Food and grocery drove the largest share of volume, primarily through Magicpin, which built an ONDC-native buyer app and achieved meaningful adoption in Tier-1 markets. Mobility, financial services, specifically credit products embedded at the point of purchase, and logistics added volume on top. March 2025 saw 16.5 million transactions in a single month, and by early 2026 daily retail orders had settled around 150,000.
For a network that was processing a few hundred thousand transactions monthly in 2023, that trajectory is substantial. The question is what it means relative to the market ONDC is trying to reshape.
The four gaps the milestone number does not carry
The 288 million orders figure is accurate. These four gaps sit alongside it without cancelling it.
Market share
India's total e-commerce market is estimated at 950 million to 1 billion orders per quarter in 2025-26. ONDC's cumulative three-year total is roughly equivalent to what Amazon India processes in three to four weeks. The 4.3% market share is not a failure; it is a baseline. But it means the open network, despite real growth, is still operating at the margin of the ecosystem it aims to transform.
Seller activation vs seller onboarding
ONDC onboarded approximately 760,000 sellers and service providers by March 2025. Of those, around 167,500 were transacting regularly by August 2025, an activation rate of 22%. The gap between onboarding and activation is the harder operational problem. Onboarding requires registration and catalogue upload. Activation requires the seller to receive orders, fulfil them, manage returns, and find that the unit economics work. ONDC's network design does not solve that last part directly; it relies on seller apps and logistics partners to do it. Not all of them have.
Consumer awareness
Most Indian consumers buy from Meesho, Blinkit, Swiggy, or Amazon directly. They do not think of themselves as ONDC users, and they should not need to. The open network model works precisely when the protocol is invisible and the buyer app is the interface. But this means consumer trust in ONDC is entirely mediated by the buyer apps that sit on top of it. Many ONDC-native buyer apps are still working through UX gaps that incumbents spent years and significant capital smoothing out. Price discovery without checkout friction, reliable returns, and fast delivery are table stakes that most ONDC buyer apps have not consistently hit for all product categories.
Revenue and economics
ONDC's FY24-25 financials show ₹33.41 crore in revenue, up 127% year-on-year, against a net loss of ₹147.13 crore. The revenue growth is real and directionally good. The absolute loss is not small for a government-backed infrastructure entity that will eventually need a self-sustaining model. The core infrastructure fee that ONDC planned to introduce has faced repeated delays. A durable revenue mechanism is still a work in progress.
| Metric | Number |
|---|---|
| Cumulative orders (through Aug 2025) | 288 million |
| Estimated market share in Indian e-commerce | ~4.3% |
| Amazon + Flipkart combined share | ~83% |
| Daily retail orders (early 2026) | ~150,000 |
| Retail sellers transacting (Aug 2025) | 167,500 |
| Total registered / onboarded sellers (Mar 2025) | ~760,000 |
| Seller activation rate | ~22% |
| FY24-25 revenue | ₹33.41 crore |
| FY24-25 net loss | ₹147.13 crore |
| Revenue growth (YoY) | +127% |
| Cities active | 630+ |
What ONDC has actually built
The honest assessment cuts both ways. Alongside the gaps, ONDC has delivered things that are not routine.

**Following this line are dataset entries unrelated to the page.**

Simulation summary

- K4AuICl2 in P2/m, no. 10: GGA-PBEsol mean electronic relative permittivity 2.964, long-wavelength refractive index (mean over directions) 1.722
- BaMgBiBr in R-3m, no. 166: optB88-vdW formation energy -1.38 eV per atom
- cadmium germanium nitride in I-42d, no. 122, (001) in-plane biaxial strain of -0.8%: DD-r2SCANH calculated smallest direct gap 2.189 eV
- indium sulfide in C2/m, no. 12, (001) in-plane biaxial strain of +2%: CAM-B3LYP+SOC calculated band gap 4.32 eV [experiment: unstrained In2S3 (beta, tetragonal, I41/amd): band gap = 2.0 eV (single crystal, optical absorption)]
- Ni3PdO4 in Fmmm: PET-OMAD-S (machine-learned potential) transverse speed of sound in a polycrystal 2.650 km/s, elastic Debye temperature 410.1 K
- Ti2Ta4CN5 in P3m1: HSE06 hybrid DFT net magnetic moment 0.12 μB per atom
- BaSr3Ga4Si4 in P-6m2, no. 187: r2SCAN meta-GGA formation energy -0.55 eV per atom
- Ti3Mo3Au2 in R32: PET-MAD-S 1.6 (machine-learned potential) (remark: without LO-TO splitting) highest zone-center phonon frequency 282 cm⁻¹
- PtNi2Ga in P4/mmm, no. 123: GGA-PBEsol net magnetic moment 0.14 μB per atom
- TaPt in P4/nmm, no. 129, (100) plane strained biaxially by +3%, remaining dimensions unchanged: EAM (force field) energy relative to the unstrained cell 37.20 meV/atom, mean in-plane stress, positive in tension 11.03 GPa
- CSi3 in P-6m2, no. 187: r2SCAN meta-GGA lowest optical phonon at the zone centre (negative if imaginary) 92.62 cm⁻¹
- RhSn2 in I4/mcm, no. 140, (110) in-plane biaxial strain of +1%: MS-B86bl calculated band gap 0.00 eV [experiment: unstrained RhSn2 (C16, I4/mcm): band gap = 0 eV (a metal, no gap)]
- ScZn3AlO6 in R3m, no. 160: GGA-PBEsol bulk modulus 169 GPa
- Ca3Mg2Al in P4/mmm: GGA-PBEsol density of states within about 0.2 eV of the Fermi level 0.690 states/eV per atom, shear modulus (Hill average) 16.45 GPa, Young's modulus (Hill average) 41.77 GPa, elastic constant C11 41.37 GPa, elastic constant C12 23.73 GPa, elastic constant C13 27.00 GPa
- pyrite-type tin dioxide, uniaxially strained by +1% along [111], zero transverse strain: N12 energy relative to the unstrained cell 1.033 meV/atom, uniaxial stress, positive in tension 3.632 GPa
- AgAlO2 in P63/mmc: HSE06 hybrid DFT calculated smallest direct gap 4.135 eV
- LaLuCu2O2Se2 in P4mm, no. 99, (100) in-plane biaxial strain of -2%: TASK calculated band gap 2.18 eV
- Mg3HgS2SeTe in Cm, no. 8: MACE-MPA-0 (machine-learned potential) transverse speed of sound in a polycrystal 1.994 km/s, elastic Debye temperature 219.4 K
- SrNiTeO6 in P312, +2.4% biaxial strain in the (0001) plane: r2SCAN meta-GGA volume 13.5 Å³ per atom
- Sc2InGaN4 in P2/m, no. 10, (001) plane strained biaxially by +2.4%, remaining dimensions unchanged: HSE06 hybrid DFT calculated band gap 2.60 eV
- HfV2PtS8 in C2/m, no. 12, in the HfSn2PtS8 lattice: MVS density of states within about 0.4 eV of the Fermi level 0.479 states/eV per atom, spin polarisation near the Fermi level 85.72 %, largest spin moment on one atom 1.182 μB
- zirconium diselenide in C2/m, no. 12: DFT-LDA volume 23.8 Å³ per atom
- Ba2CuNiO4 in C2/m: optB88-vdW net magnetic moment 0.12 μB per atom
- Nb2Se in P4/nmm, no. 129: PBEsol+DMFT largest lasting moment of a d shell in the paramagnet 0.061 μB, largest instantaneous moment of a d shell 1.728 μB, mass enhancement of the quasiparticles 1.106
- Os2AlInO8 in P-1, no. 2: r2SCAN meta-GGA (remark: doubtful) bulk modulus 229 GPa
- GaPOS3 in P1, no. 1, -1.2% uniaxial deformation along [001]: GGA-PBEsol volume 20.4 Å³ per atom
- In2Al5As4Bi3 in R3m, no. 160, uniaxially strained by +1.6% along [1-100], zero transverse strain: MACE-MPA-0 (machine-learned potential) (remark: without LO-TO splitting) highest zone-center phonon frequency 332 cm⁻¹
- Ti4NO in P2/m: HSE06 hybrid DFT calculated band gap 0.00 eV
- Ba2CuO2F2 in I4/mmm, no. 139: r2SCAN+rVV10 calculated band gap 0.00 eV
- Ta2RhPd in P4/mmm, no. 123: PET-OMat-S (machine-learned potential) shear modulus (Hill average) 69.08 GPa, Young's modulus (Hill average) 186.7 GPa, elastic constant C11 367.5 GPa, elastic constant C12 98.47 GPa, elastic constant C13 156.0 GPa, elastic constant C33 326.5 GPa
- MnIr7 in Fm-3m: HSE06 hybrid DFT (remark: not the ground state) net magnetic moment 0.61 μB per atom
- zircon scandium vanadate: GGA-PBEsol volume 11.6 Å³ per atom [experiment: volume = 11.79 Å³/atom (296 K, diffraction)]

The Beckn protocol is the most significant. A publicly specified, open standard for discovery and transaction across categories (retail, mobility, financial services, logistics) is not an easy engineering or policy achievement. The fact that it has achieved enough adoption for cross-network transactions to work at all is meaningful. The protocol is now being referenced in digital commerce initiatives in other markets, which is a reasonable test of whether the underlying design is sound.
The structural separation of buyer apps, seller apps, and logistics is architecturally different from Amazon's model and from the super-app model of Meesho or Jio Mart. Whether that separation ultimately benefits small sellers or introduces coordination overhead that incumbents do not carry is an empirical question being answered by current market data. The architecture, at least, is in place.
“ONDC's credit use case, meaning embedded lending at the point of purchase without a data monopoly by a single lender, may prove as significant as the commerce layer.”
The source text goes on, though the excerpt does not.